So we have the inequalities:

(1) $\frac l n \leq f(x) < \frac {l+1} n$

(2) $\frac j {n+1} \leq f(x) < \frac {j+1} {n+1}$

(3) $\frac l n> \frac j {n+1}$

I have tried manipulating these three inequalities to obtain a contradiction but, alas, I have yet to find one.

Answer 1

You can write $\phi_n(x)$ as $\frac {[nf(x)]} n$ (for $f(x)<n$) where $[a]$ is the greatest integer less than or equal to $a$. It is quite easy to find $a$ such that $\frac {[na]} n$ is not increasing, so the claim that the sequence $\{\phi_n\}$ is increasing is not correct. There is standard trick to get an increasing sequence $\phi_n$: consider the sets $\{\frac k {2^{n}} \leq f(x) <\frac {k+1} {2^{n}}\}$ ( $k \leq n2^{n}$) instead of the ones considered above. This makes the sequence increasing and this is what most text books on Measure Theory do.

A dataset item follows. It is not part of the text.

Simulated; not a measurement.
{"formula": "KLa5S8", "space_group": "I-4", "property": "refractive index and optical absorption", "method": {"name": "r²SCAN by independent particles, moved to HSE06's gap, without excitons, local fields, phonons or spin–orbit coupling", "program": "dft", "known_error": "In our tests on 54 crystals with direct gaps over 1.2 eV, it missed the refractive index measured below the gap by 3% on average, while Abbe numbers were about a quarter too high, and absorption near the edge was often only half the measured."}, "notes": ["r²SCAN misplaces the f levels of La, so the transitions from or to them are unreliable.", "The onsets share the error of HSE06's gap. In our tests on 150 semiconductors to which it gave 1 to 4 eV, HSE06 missed the measured gap by 0.3 eV on average, and was up to about 1 eV too narrow in ionic ones.", "The remaining notes are on the crystal's structure and ground state.", "The gap in r²SCAN is typically 20 to 30% too narrow, by our tests."], "values": {"refractive_index_at_long_wavelengths": 2.54, "electronic_permittivity": 6.47, "refractive_index_at_589_nm": 2.71, "refractive_index_at_589_nm_by_polarisation": {"across c": 2.71, "along c": 2.73}, "birefringence_at_long_wavelengths": 0.024, "birefringence_at_589_nm": 0.024, "abbe_number": 11, "onset_of_direct_absorption_at_1_per_μm_eV": 3.18, "onset_above_band_gap_eV": 0.28, "onset_of_direct_absorption_at_10_per_μm_eV": 3.47, "direct_absorption_at_589_nm_per_μm": 0, "efficiency_of_an_ideal_solar_cell_0.5_μm_thick_by_direct_absorption_percent": 3.5}, "structure": {"cell": {"a": 8.855, "c": 8.752}, "sites": [["K", "2a", 0, 0, 0], ["La", "2c", 0, 0.5, 0.25], ["La", "8g", 0.1322, 0.2527, 0.6288], ["S", "8g", 0.0737, 0.1829, 0.3119], ["S", "8g", 0.0773, 0.3342, 0.9477]], "relaxed_in": "r²SCAN", "starting_structure": "a guess, made by putting other elements into another crystal's structure, and relaxing or resizing it with learned potentials"}, "ground_state": {"method": "r²SCAN", "program": "dft", "energy_above_hull_meV_per_atom": 4, "magnetic_order": "none"}, "notes_on_the_results": {"notes": ["Every transition is moved up by 0.53 eV, which makes the least direct gap 2.90 eV, as in HSE06. That is also its band gap.", "The transition across r²SCAN's least direct gap, at Γ, is weak: its Kane energy 2|p|²/m is 0.20 eV, as a mean over polarisations (0.31 across c and 0.00 along c). That is summed over the 2 transitions within about 0.03 eV of the lowest. The first transition at that point whose mean Kane energy is 1 eV or more lies 0.48 eV higher.", "Some polarisation reaches 1 per μm at 3.12 eV, and at 3.22 eV all of them do, a spread of 0.10 eV. By axis, it is first reached at 3.12 eV across c and 3.22 eV along c.", "Up to 10 eV, the mean ε₂, smoothed by 0.1 eV, has peaks of 9.1 at 5.0 eV and 9.2 at 6.2 eV.", "Sunlight (AM1.5G) offers 2.4 mA/cm² above the band gap of 2.90 eV, of which a film 500 nm thick on a mirror, with no reflection at its front, absorbs 1.5. With only the radiative loss of a perfect absorber with that gap, a film's efficiency would be 3.5%."]}, "run_times": {"this_property": ["HSE06 single point with band energies (14 atoms, 3×3×3 k-mesh, bands at 4 k-points): 19 s on 16 vCPUs (AMD EPYC).", "r²SCAN single point with independent-particle optics (14 atoms, 4×4×4 k-mesh, 179 bands, k·p interpolation between the k-points): 1.7 min on 4 vCPUs (Intel Xeon).", "r²SCAN single point with independent-particle optics (14 atoms, 4×4×4 k-mesh, 1 k-point for the optics, 85 empty bands): 62 s on 4 vCPUs (Intel Xeon).", "Together these used 16 vCPU-minutes."]}}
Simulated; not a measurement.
{"series": "Metals at charge 0 in borophosphosilicate glass with three B and two P to 14 Si", "what_changes": "the metal", "about": "These values are gathered from the members' own records, and the series may have further members that aren't given here. A pair of members is compared in the methods that have both. The methods disagree on it if two put it in opposite orders, each by more than any stated margin, and it's otherwise too close to tell if one is within that margin. Signs are counted likewise. A percentage is null where the mean size is within the margin. Agreement between methods doesn't show that they're right.", "quantities": [{"quantity": "the barrier to moving 10 Å from the lowest site, in eV", "methods_and_checks": ["Plane-wave PAW DFT, at Γ, as means over a few periodic amorphous cells. The cells were quenched by a learned potential, or built by bond switching with an assumed chemistry and annealed by one, and then relaxed by DFT. r²SCAN found the structures. The other methods are single points at its lowest sites and its one or two highest tops, and may themselves prefer others. DD-PBE0 is PBE0 with 1/ε∞ of exact exchange. The guest is one added atom, and a charge is the whole cell's. The barriers missed their check, as singly charged ions' barriers in SiO₂ and As₂Se₃ were about a quarter too low, and most other films and charges are unchecked. Cells scatter by about 20%, and barriers over 2.8 eV are usually too high, as lower chains are missed."], "members": [{"member": "Al", "note": "r²SCAN's cells give 4.54 and 5.79. Some have doubts on their state or path.", "r²SCAN": 5.17, "r²SCAN+rVV10": 5.09, "PBEsol": 4.59, "HSE06": 5.15, "DD-PBE0": 5.36}, {"member": "Cu", "note": "r²SCAN's cells give 1.04 and 1.25. Some have doubts on their state or path.", "r²SCAN": 1.15, "r²SCAN+rVV10": 1.11, "PBEsol": 1.03, "HSE06": 1.1, "DD-PBE0": 1.37}, {"member": "Ru", "note": "r²SCAN's cells give 1.76 and 1.91. Some have doubts on their state or path.", "r²SCAN": 1.84, "r²SCAN+rVV10": 1.84, "PBEsol": 1.83, "HSE06": 1.87, "DD-PBE0": 1.91}], "agreement": {"margin": 0.15, "all methods": {"on_each_member's_sign": {"agree": 3, "disagree": 0}, "on_each_pair's_order": {"agree": 3, "disagree": 0}}, "r²SCAN+rVV10 against r²SCAN": {"on_each_member's_sign": {"agree": 3, "disagree": 0}, "on_each_pair's_order": {"agree": 3, "disagree": 0}, "mean_difference": -0.04, "mean_absolute_difference_as_percent_of_the_mean_size": 1.5, "mean_absolute_difference_in_changes_between_members_as_percent_of_their_mean_size": 2.0}, "PBEsol against r²SCAN": {"on_each_member's_sign": {"agree": 3, "disagree": 0}, "on_each_pair's_order": {"agree": 3, "disagree": 0}, "mean_difference": -0.237, "mean_absolute_difference_as_percent_of_the_mean_size": 8.7, "mean_absolute_difference_in_changes_between_members_as_percent_of_their_mean_size": 14.2}, "HSE06 against r²SCAN": {"on_each_member's_sign": {"agree": 3, "disagree": 0}, "on_each_pair's_order": {"agree": 3, "disagree": 0}, "mean_difference": -0.0133, "mean_absolute_difference_as_percent_of_the_mean_size": 1.2, "mean_absolute_difference_in_changes_between_members_as_percent_of_their_mean_size": 2.0}, "DD-PBE0 against r²SCAN": {"on_each_member's_sign": {"agree": 3, "disagree": 0}, "on_each_pair's_order": {"agree": 3, "disagree": 0}, "mean_difference": 0.16, "mean_absolute_difference_as_percent_of_the_mean_size": 5.9, "mean_absolute_difference_in_changes_between_members_as_percent_of_their_mean_size": 3.7}}}]}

In my copy of Royden (2nd edition) it does have $\{\frac k {2^{n}} \leq f(x) <\frac {k+1} {2^{n}}\}$ and not the sets you have quoted. Perhaps, a correction was made in later editions.

Answer 2

Ok,

So I believe the proof construction is incorrect - partially because Stein/Shakarchi uses a very similar construction in their if I recall (would need to confirm) and in my intro msr thry course we found that proof to be wrong.

Here's an example that convinces me: If $x$ is such that $\varphi_5$ is nonzero, and in fact is such that $\{ \frac{2}{5} \leq f(x) < \frac{3}{5} \}$ - meaning $k=2$, then $x$ is either such that $\{ \frac{2}{6} \leq f(x) < \frac{3}{6} \} = E_{2,6}$ or such that $\{ \frac{3}{6} \leq f(x) < \frac{4}{6} \} = E_{3,6}$. However, we are only monotone if $x \notin E_{2,6}$, for then $\varphi_{6}(x) = \frac{2}{6} < \frac{2}{5} = \varphi_5(x)$. However, we cannot guarantee for all $x \in E_{2,5}$ that $x\notin E_{2,6}$ without futher assumptions on $f$.

Agree?